To set your strategic objectives well, take multiple aspects of your business into consideration. Line up these four elements in horizontal bands from the bottom to the top and fill them in with all your goals:

  1. 1. Learning and growth: This tier represents how employee training and growth undergirds your entire strategy as a business. Employees are important stakeholders, and they also perform the work to give your company value. It’s important to take a growth perspective with your workers—continually looking for ways to hone their skills for your business and incentivize them to increase productivity. When you treat your employees well, you add an essential ingredient to any formulation for business success.
  2. 2. Internal business process: When you take an internal process perspective, try to elucidate how you can improve all the procedures essential to daily activity at your company. Establish key performance indicators (KPIs) and initiatives to expedite processes while keeping quality high. This helps promote the best possible practices and decision-making processes for each department.
  3. 3. Customer relationships: Once you get your ducks in a row for the internal aspects of your company, you’re ready to move on to the customer management process. As you take the customer perspective in your strategy map, ask for ways you can improve outward-facing communications and marketing. See if there are ways you can tie internal procedures and employee growth to outreach in a tangible way.
  4. 4. Financial performance: Financial goals are generally at the top of any organization’s strategy map, given how all the other aspects shore up company performance on this tier. Ask how you can improve your business strategy to facilitate maximum revenue growth and increase shareholder value.
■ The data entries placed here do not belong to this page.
Calculated properties

Within r2SCAN meta-GGA, an O atom (bonded to 2 In, 1 Ga and 1 Zn; to 1 In, 1 Ga and 1 Zn without the defect; 3.36 Å from the defect) at an O vacancy (charge 0; the missing O was bonded to 2 In and 1 Ga; nearest metals In at 1.5 Å, In at 2.0 Å, Ga at 2.9 Å, Ga at 3.2 Å and In at 3.2 Å) in low-density amorphous structure of InGaZnO4 at 5.53 grams per cubic centimetre (remark: such values missed their lab check; a learned potential made the glass) is found to have a ¹⁷O quadrupole coupling C_Q (eQV_zz/h) of 4.52 MHz and an asymmetry parameter of the nuclear quadrupole interaction of 0.50.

First-principles data

| compound | symmetry | functional | lowest optical phonon at the zone centre (negative if imaginary) [cm⁻¹] |
|---|---|---|---|
| Li<sub>4</sub>MgPbO<sub>4</sub> | C2/m | MACE-MPA-0 (machine-learned potential) | -112.2 |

{"formula": "PbZn6In8Se20", "sg": "#82", "xc": "r²SCAN", "calculated Eg (direct) [eV]": 0.62}
{"formula": "BeSnP2", "sg": "#122", "case": "(111) face", "xc": "r²SCAN", "remark": "may be polar", "surface formation energy [J m-2]": 1.12}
monoclinic ordered W0.75Mo0.25Ge0.5Si1.5 [Pm, No. 6] was studied in DFT-PBEsol, where its average volume per atom equals 13.8 Å³ per atom.
tetragonal NiRhTa4 [I422, No. 97] was studied in optB86b-vdW, where its density of states within about 0.2 eV of the Fermi energy equals 0.859 states/eV per atom.
monoclinic C3Cr2Y2 [C2/m, No. 12] (+1% biaxial strain in the (001) plane) was studied in MS-B86bl, where its density of states within about 0.2 eV of the Fermi energy equals 0.654 states/eV per atom, its strain energy equals 2.184 meV per atom and its avg. in-plane stress (+ = tension) equals 2.514 GPa.
Within r2SCAN+rVV10, tetragonal CdPbSTe [I-4m2, No. 119] (remark: doubtful: it includes the strain energy of another functional's geometry) is found to have a formation energy from the elements of -0.49 eV per atom.
rhombohedral Fe6Ge4Sc [R-3m, No. 166] (spins 120° order) was studied in SOGGA, where its calculated bandgap equals 0.00 eV.
orthorhombic AgCuGa3Ni3 [Pmm2, No. 25] (+0.75% biaxial strain in the (100) plane) was studied in DFT-r2SCAN, where its density of states within about 0.2 eV of the Fermi energy equals 0.470 states/eV per atom, its strain energy equals 0.839 meV per atom and its avg. in-plane stress (+ = tension) equals 1.437 GPa.
Within optB88-vdW, MnPt9Au2 [P4/mmm] (+0.75% biaxial strain in the (100) plane) is found to have a density of states within about 0.4 eV of the Fermi energy of 0.950 states/eV per atom, a near-E_F spin polarization of 6.61 % and a max. atomic spin moment m_s of 3.659 Bohr magnetons.
Within DFT-PBEsol, tetragonal Nb3Ta4 [I4/mmm, No. 139] is found to have an average volume per atom of 17.6 Å³ per atom.
Within MS0, monoclinic Al5Cu4Rh [C2/m, No. 12] (+3% biaxial strain in the (010) plane) is found to have a density of states within about 0.2 eV of the Fermi energy of 0.285 states/eV per atom.
Within DFT-r2SCAN, tetragonal CoPt4Ru2Ti [P4/mmm, No. 123] (remark: not the ground state) is found to have a ρ of 15.76 g/cm3, a ⟨d_NN⟩ of 2.700 Å, a lattice parameter a of 3.819 Å, a c-axis length of 7.871 Å and a mean bond length between the Ti site and its 12 nearest neighbours of 2.734 Å.
orthorhombic NbRh2Zr2 [Immm, No. 71] was studied in DFT-r2SCAN, where its calculated bandgap equals 0.00 eV.
orthorhombic lanthanum orthotantalate [Pbca, No. 61] was studied in MS1, where its calculated bandgap equals 2.95 eV.
rhombohedral BrI6Li [R-3m, No. 166] was studied in DFT-PBEsol, where its lowest zone-centre optic mode frequency (negative when imaginary) equals -30.29 cm⁻¹.
tetragonal Ag2CrPt9 [P4/mmm, No. 123] was studied in MACE-MPA-0 (machine-learned potential), where its single-crystal elastic constant C44 equals 85.65 GPa, its Poisson's ratio (Voigt–Reuss–Hill average) equals 0.350, its v_L (polycrystal) equals 4.042 km s⁻¹, its transverse elastic wave velocity in the polycrystal equals 1.940 km s⁻¹ and its Debye temperature (elastic) equals 260.0 K.
A sheet of InGa2TeSe2 (+1% uniaxial strain in its plane, at right angles to a shortest lattice vector) was studied in DFT-PBEsol (remark: doubtful), where its ionization energy equals 5.16 eV.
Within DFT-HSE06, orthorhombic N2STi2 [Cmc2_1, No. 36] (+2% uniaxial strain along [001], other dimensions held) is found to have a calculated smallest direct gap of 2.231 eV.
polar o-Hf0.5Zr0.5O2 with 6.25% of the cations replaced by Er and 1.56% of the O sites left vacant as compensation, (001)-oriented film, ε = -2% (biaxial), one Hf15Zr15Er2O63 special quasirandom structure, monodomain, x1 along the long cell axis, x3 along P referenced to fluorite / r2SCAN+rVV10 (remark: not checked against measurements) / piezoelectric tensor element e33: -0.89 C m⁻² / piezoelectric tensor element e31: -0.57 C m⁻² / piezoelectric tensor element e32: -1.69 C m⁻² / piezoelectric tensor element e15: 0.02 C m⁻² / piezoelectric tensor element e24: 0.79 C m⁻²
wz-Al0.67Sc0.33N with a cation-site Ga concentration of 16.7%, (0001) film, ε_xx = ε_yy = +2%, single SQS cell (Al24Sc16Ga8N48), single ferroelectric domain / r2SCAN (remark: not checked against measurements) / piezoelectric tensor element e33: 2.95 C m⁻² / piezoelectric tensor element e31: -0.61 C m⁻² / piezoelectric tensor element e15: -0.12 C m⁻² / clamped-film piezoelectric coefficient e31,f: -2.66 C m⁻²
wurtzite-structure AlN containing 8.33 at.% zinc and 4.17 at.% tantalum relative to total cations, cell and ions relaxed to zero stress, one Al42Zn4Ta2N48 SQS cell, single ferroelectric domain / PBEsol (remark: not checked against measurements) / piezoelectric tensor element e33: 1.66 C m⁻² / piezoelectric tensor element e31: -0.61 C m⁻² / piezoelectric tensor element e15: -0.33 C m⁻² / clamped-film piezoelectric coefficient e31,f: -1.19 C m⁻²
wurtzite AlN with Ga on 16.7% of the cation sites and Gd on 16.7% of the cation sites, stress-free, one quasi-random Al32Ga8Gd8N48 cell, single domain / HSE06 (remark: not checked against measurements) / piezoelectric tensor element e33: 1.51 C m⁻² / piezoelectric tensor element e31: -0.59 C m⁻² / piezoelectric tensor element e15: -0.38 C m⁻² / clamped-film piezoelectric coefficient e31,f: -1.16 C m⁻²
wz-Al0.75Sc0.25N with a cation-site Ga concentration of 16.7%, (0001) film, ε_xx = ε_yy = +3%, single SQS cell (Al28Sc12Ga8N48), single ferroelectric domain / r2SCAN (remark: not checked against measurements) / piezoelectric tensor element e33: 2.80 C m⁻² / piezoelectric tensor element e31: -0.51 C m⁻² / piezoelectric tensor element e15: -0.08 C m⁻² / clamped-film piezoelectric coefficient e31,f: -2.17 C m⁻²
polar o-ZrO2 with 3.12% of the cations replaced by Ba and 1.56% of the O sites left vacant as compensation, (111)-oriented film, ε = -1% (biaxial), one Zr31BaO63 special quasirandom structure, monodomain, x1 along the long cell axis, x3 along P referenced to fluorite / PBEsol (remark: not checked against measurements) / piezoelectric tensor element e33: -1.83 C m⁻² / piezoelectric tensor element e31: -1.35 C m⁻² / piezoelectric tensor element e32: -2.05 C m⁻² / piezoelectric tensor element e15: -0.21 C m⁻² / piezoelectric tensor element e24: 0.70 C m⁻²
wz-AlN with a cation-site B concentration of 16.7%, (0001) film, ε_xx = ε_yy = +3%, single SQS cell (Al40B8N48), single ferroelectric domain / LDA (remark: not checked against measurements) / piezoelectric tensor element e33: 2.37 C m⁻² / piezoelectric tensor element e31: -0.33 C m⁻² / piezoelectric tensor element e15: 0.11 C m⁻² / clamped-film piezoelectric coefficient e31,f: -1.26 C m⁻²
polar o-ZrO2 with 12.5% of the cations replaced by Ga and 3.12% of the O sites left vacant as compensation, (001)-oriented film, ε = 0% (biaxial), one Zr28Ga4O62 special quasirandom structure, monodomain, x1 along the long cell axis, x3 along P referenced to fluorite / r2SCAN+rVV10 (remark: not checked against measurements; the polar phase is strongly distorted) / piezoelectric tensor element e33: -1.22 C m⁻² / piezoelectric tensor element e31: 0.67 C m⁻² / piezoelectric tensor element e32: -2.24 C m⁻² / piezoelectric tensor element e15: -0.02 C m⁻² / piezoelectric tensor element e24: 0.86 C m⁻²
{"formula": "Fe2C3O9", "sg": "R3", "xc": "r2SCAN+U", "computed bandgap [eV]": 2.35}
{"formula": "CeTl3Sb2S6", "sg": "C2/m", "xc": "HSE06", "computed bandgap [eV]": 1.29}
{"formula": "Sr8Si11", "sg": "Imm2", "xc": "HSE06", "computed bandgap [eV]": 0.00}
{"formula": "Rh4Ti3As4", "sg": "Pm", "xc": "HSE06", "computed bandgap [eV]": 0.00}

{"compound": "bare α-Al2O3(0001)", "system": "surface Al atom (bonded to 3 O, and to C of the adsorbate; 0.5 Å above the adsorbate-free surface's top heavy atom; one of 2 alike) beside reacted GaMe3 (split into CH3Ga (on O) and 2 × CH3 (on Al)), coverage 0.73 per nm²", "method": "PBEsol ΔSCF on r2SCAN+rVV10 geometries", "remark": "its lab check passed, but had no case like this; other products may be lower", "core-level Al 2p3/2 binding-energy shift (relative to the substrate's own line) [eV]": -0.93}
{"formula": "tetragonal lutetium oxide chloride", "sg": "P4/nmm, tetragonal", "xc": "HSE06", "calculated least direct gap [eV]": 6.48}
{"formula": "tetragonal BaAu7As", "sg": "P4/nmm, tetragonal", "xc": "r2SCAN", "net magnetic moment [μB/atom]": 0.00}
{"formula": "monoclinic Li3CoCr2O6", "sg": "C2/m, monoclinic", "xc": "r2SCAN+U", "volume [Å³/atom]": 8.5}
{"formula": "monoclinic La2ThSnS6", "sg": "P21/m, monoclinic", "xc": "r2SCAN+rVV10", "net magnetic moment [μB/atom]": 0.00}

Calculated properties

Ba2UMnS4O2 in I4/mmm; PBEsol+SOC (remark: doubtful: the gap is so narrow that the bands may be inverted); direction-averaged hole mass m$_h$ (harmonic mean) 2.543 m₀
Zr$_5$In in P$\bar{6}$2m, hexagonal, Pb$_{\mathrm{In}}$, 1 in 6; DFT-PBEsol; mean density of states in a window of roughly ±0.4 eV centred on E$_F$ 1.051 states/eV per atom
Sc$_2$O$_2$ClBr, 2D form; DFT-r2SCAN (remark: doubtful); electron affinity χ 4.0 eV
CaMg$_5$Se$_6$ in C2/m, monoclinic; DFT-HSE06; theoretical largest E$_g$ near the Fermi energy 3.034 eV; theoretical energy gap between occupied and unoccupied states 3.034 eV
NbMo2 in P-3m1, (10-10) surface, 15.5 Å film; DFT-PBEsol; mean density of states in a window of roughly ±0.2 eV centred on E$_F$ 0.708 states/eV per atom
Ca$_3$Ag$_2$Zn$_2$P$_4$ in P$\bar{3}$m1, trigonal, neutral V$_{\mathrm{Zn}}$, 33-atom cell; DFT-PBEsol; mean density of states in a window of roughly ±0.4 eV centred on E$_F$ 0.244 states/eV per atom
Ba$_2$TaS$_2$Se$_2$ in I4/mmm, tetragonal, (1 0 0) surface, 9.5 Å film; DFT-HSE06; mean density of states in a window of roughly ±0.2 eV centred on E$_F$ 0.213 states/eV per atom
MgCdZn2Te4 in P3m1, (11-20) surface, 11.0 Å film; r²SCAN+rVV10; specific surface energy 0.4 J/m^2
Ca$_2$CdAsBi in Cmc2$_1$, orthorhombic, (0 1 0) surface, 8.1 Å film; N12; theoretical E$_g$^dir 0.451 eV
NpAl$_4$ in Imma, orthorhombic; PET-OMat-S (machine-learned potential) (remark: not the ground state); volume per atom 19 Å³/atom
MgPb$_3$Sn$_2$Te$_6$ in P$\bar{1}$, triclinic, Sb$_{\mathrm{Te}}$ (next to 3 Pb and 3 Sn), 1 in 18; PET-OMAD-S (machine-learned potential); substitution energy E$_{sub}$ 0.8 eV
1T-tin(IV) selenide, Ge$_{\mathrm{Se}}$, 1 in 18; DFT-HSE06; theoretical energy gap between occupied and unoccupied states 0.000 eV
LiZr$_3$ in I4/mmm, tetragonal, W$_{\mathrm{Li}}$, 1 in 8; SevenNet-l3i5 (machine-learned potential); substitution energy E$_{sub}$ 0.6 eV
Zr$_3$Au$_2$In in P4/mmm, tetragonal, neutral V$_{\mathrm{In}}$, 24-atom cell; DFT-HSE06; mean density of states in a window of roughly ±0.4 eV centred on E$_F$ 0.815 states/eV per atom
Ca$_2$PtAu in P4/mmm, tetragonal, Cu$_{\mathrm{Au}}$, 1 in 8; DFT-HSE06; mean density of states in a window of roughly ±0.4 eV centred on E$_F$ 0.365 states/eV per atom
YSc$_2$S$_3$ in P$\bar{3}$m1, trigonal, (11$\bar{2}$0) surface, 5.6 Å film; DFT-r2SCAN; average nearest-neighbour interatomic distance 2.562 Å; height difference between the highest and lowest nuclei in the film 3.909 Å; smallest interatomic separation 2.448 Å
La$_2$YLuO$_6$ in P2$_1$/c, monoclinic; DFT-r2SCAN; unit-cell edge length a 5.850 Å; unit cell dimension b 6.051 Å; length of lattice vector c 10.27 Å
CuSiO$_3$ (copper metasilicate) in Pmma, orthorhombic; evGW@r²SCAN (remark: not the ground state); theoretical energy gap between occupied and unoccupied states 6.386 eV
Al5N4As in Cm, neutral Al vacancy (next to 3 N), 30-atom cell; DFT-r2SCAN; mean radial shift ⟨Δr⟩ of the defect's first neighbours (negative if inward) 0.251 Å; maximum change in position of a host atom 0.549 Å
La$_5$Pd$_2$Au in I4/mcm, tetragonal; MS-B86bl; mean density of states in a window of roughly ±0.4 eV centred on E$_F$ 1.091 states/eV per atom
CdMg$_3$Te$_4$ in Pmm2, orthorhombic; PET-OMat-S (machine-learned potential); volume per atom 35 Å³/atom
Ba6NO3F2 in C2/m, (010) surface, 5.9 Å film; vdW-DF-C09; mean density of states in a window of roughly ±0.2 eV centred on E$_F$ 0.136 states/eV per atom
MgCd2SnO4 in Amm2, neutral Mg-on-Cd antisite, 32-atom cell; GW (G₀W₀@r²SCAN) (remark: doubtful: a label or description may not fit the structure that was computed); theoretical largest E$_g$ near the Fermi energy 1.533 eV
MgAu5Ag2 in C2/m, neutral Mg vacancy, 32-atom cell, from the pure elements; DFT-PBEsol (remark: doubtful); defect formation enthalpy ΔH$_f$ 2.2 eV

Task: estimate the r²SCAN result for the (010) surface of In4GaP4Sb [Imm2] (6.3 Å film).
Answer: electron affinity 4.7 eV

Task: estimate the HSE06 result for a two-dimensional crystal of PdN2O6 [P2_1/c] (1-layer).
Answer: electron affinity 4.7 eV

Task: estimate the r2SCAN+rVV10 result for the (110) face of half-Heusler CdNaAs (9.2 Å thick film).
Answer: electron affinity 3.2 eV

Q: What does LDA give for the (101) face of Zr2N2O [I4/mmm] (7.5 Å thick film)?
A: The electron affinity is 3.2 eV.

Task: estimate the PBEsol result for the (11-20) face of Sn2PbSe2Te [P3m1] (8.6 Å thick film).
Answer: electron affinity 3.9 eV

Task: estimate the PBEsol result for the (110) face of AgScSrSSe2 [Cmcm] (11.5 Å thick film).
Answer: electron affinity 3.6 eV

Q: What does HSE06 give for the (11-20) face of CuGePS [R3m] (3.7 Å thick film)?
A: The electron affinity is 3.9 eV.

Task: estimate the r²SCAN result for the (110) face of Sn3Sr2O8 [C2/m] (11.1 Å thick film).
Answer: electron affinity 3.1 eV

Q: What does vdW-DF2 give for the (110) face of MnCs2Cl6 [Fm-3m] (14.3 Å thick film)?
A: The electron affinity is 5.7 eV.

Q: What does GAM give for the (110) face of β-Sr2GeN2 (9.7 Å thick film)?
A: The electron affinity is 2.1 eV.

Task: estimate the HSE06 result for the (001) surface of Na2ThAg2Se4 [C2/m] (20.8 Å film).
Answer: electron affinity 2.4 eV

Task: estimate the mBEEF result for the (100) surface of La4SSe5 [Immm] (8.6 Å film).
Answer: electron affinity 3.6 eV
At the r²SCAN level, Sn_Al in MgCu2-type CaAl2 (1 in every 16 substituted) shows a density of states within about 0.4 eV of the Fermi energy of 0.446 states/eV per atom.

At the PBEsol level, Pd substituting for Pt (site 2 of 8) in Pt2GeSi [Pm] (1 in 16) shows a density of states within about 0.4 eV of the Fermi energy of 0.261 states/eV per atom.

At the r2SCAN+SOC level, Ag_W in Mo2 Si4 W1 Zr1 [Pmm2] (1 in every 4 substituted) shows a density of states within about 0.4 eV of the Fermi energy of 0.458 states/eV per atom.

At the LDA level, ordered SnS1.5Te0.25Se0.25 [Pm] shows a density of states within about 0.4 eV of the Fermi energy of 0.135 states/eV per atom and an enthalpy of mixing ΔH_mix from the Pmc21 end members Sn2S3Se and Sn2S3Te of 0.864 meV/atom.

At the PBE level, AuPd3In [Cm] shows a density of states within about 0.4 eV of the Fermi energy of 0.590 states/eV per atom.

According to r²SCAN, NiAs-type CrTe has a density of states within about 0.4 eV of the Fermi energy of 0.452 states/eV per atom, a spin polarization around the Fermi energy of 53.79 % and a largest atomic spin magnetic moment of 3.673 μB. Experimentally, CrTe (P63/mmc) has an ordered moment of 2.45 μB (NiAs type, for Cr).

At the WC level, rock-salt TiN [Fm-3m] shows a density of states within about 0.4 eV of the Fermi energy of 0.404 states/eV per atom.

At the PBEsol level, Hf1 Re2 [P6_3/mmc] shows a density of states within about 0.4 eV of the Fermi energy of 0.849 states/eV per atom.

According to r²SCAN, C3 Ge3 Si5 Sn1 [P1] has a density of states within about 0.4 eV of the Fermi energy of 0.087 states/eV per atom.

According to r²SCAN, Fe_Ru in Co1 Ni1 Ru2 [Pmmm] (25% Fe substitution) has a density of states within about 0.4 eV of the Fermi energy of 1.056 states/eV per atom, a spin polarization around the Fermi energy of -1.31 %, a net spin magnetization integrated over the cell of 9.656 μB and a largest atomic spin magnetic moment of 3.148 μB.

At the rSCAN level, Sn_Ga in Ga1 In2 Te3 [P-3m1] (1 in every 4 substituted) shows a density of states within about 0.4 eV of the Fermi energy of 0.424 states/eV per atom.

According to PBEsol, PtCuAsS2 [Cmc21] (remark: doubtful: the average over energy may be far from the value at the Fermi level itself, and can even change the other way) has a density of states within about 0.4 eV of the Fermi energy of 0.209 states/eV per atom.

How to Create a Strategy Map

Achieving strategic goals requires developing an ironclad plan for their accomplishment. Keep these tips in mind as you build your strategy map:

  • Assess company needs. Ask where your company needs improvement at any level and see determine how fixing one aspect might indirectly lead to fixing others, too. For example, if you improve internal project management, you might also correct issues with delivering goods to customers in a timely manner. Similarly, addressing employee competency issues will have a positive effect on meeting your financial goals more effectively.
  • Decide on your ultimate goal. Corporate strategy execution requires a far-reaching vision statement. All of your strategic priorities should fall under this wide umbrella. Try to crystallize the purpose of your business, as well as the audiences you hope to reach and serve. This will help you better plan on a granular level when it comes to strategy mapping.
  • Depict causal relationships. Strategy maps allow you to visually depict all the cause-and-effect relationships among different areas in your company. For example, meeting value propositions internally as fast as possible might require an increase in pricing for customers. Draw lines from goals in one tier of your map to another as a rough step-by-step guide to how your company runs.
  • Feel free to experiment. The general strategy map template consists of one page with four predefined rows, but you can try out different methodologies. Check other businesses’ strategy map examples to see if you prefer any alternative ways to structure goal setting. Keep the core elements of drawing connections and depicting various aspects of your business intact.
  • Seek input and feedback. As you plot your overall strategy, reach out to people at all levels of your company for input on strategic planning. Your sales team might have different ideas about achieving customer satisfaction than your marketing team, but both will likely have important feedback. Ask employees for the best ways to go about performance measurement and customers about what most appeals to them.
  • Take a wide-angle view. Define more granular strategic themes by looking at the big picture. For example, clarity about your long-term financial strategy will help you set short-term financial goals more effectively. By taking a wide-angle view, you better allow yourself to zoom in when necessary.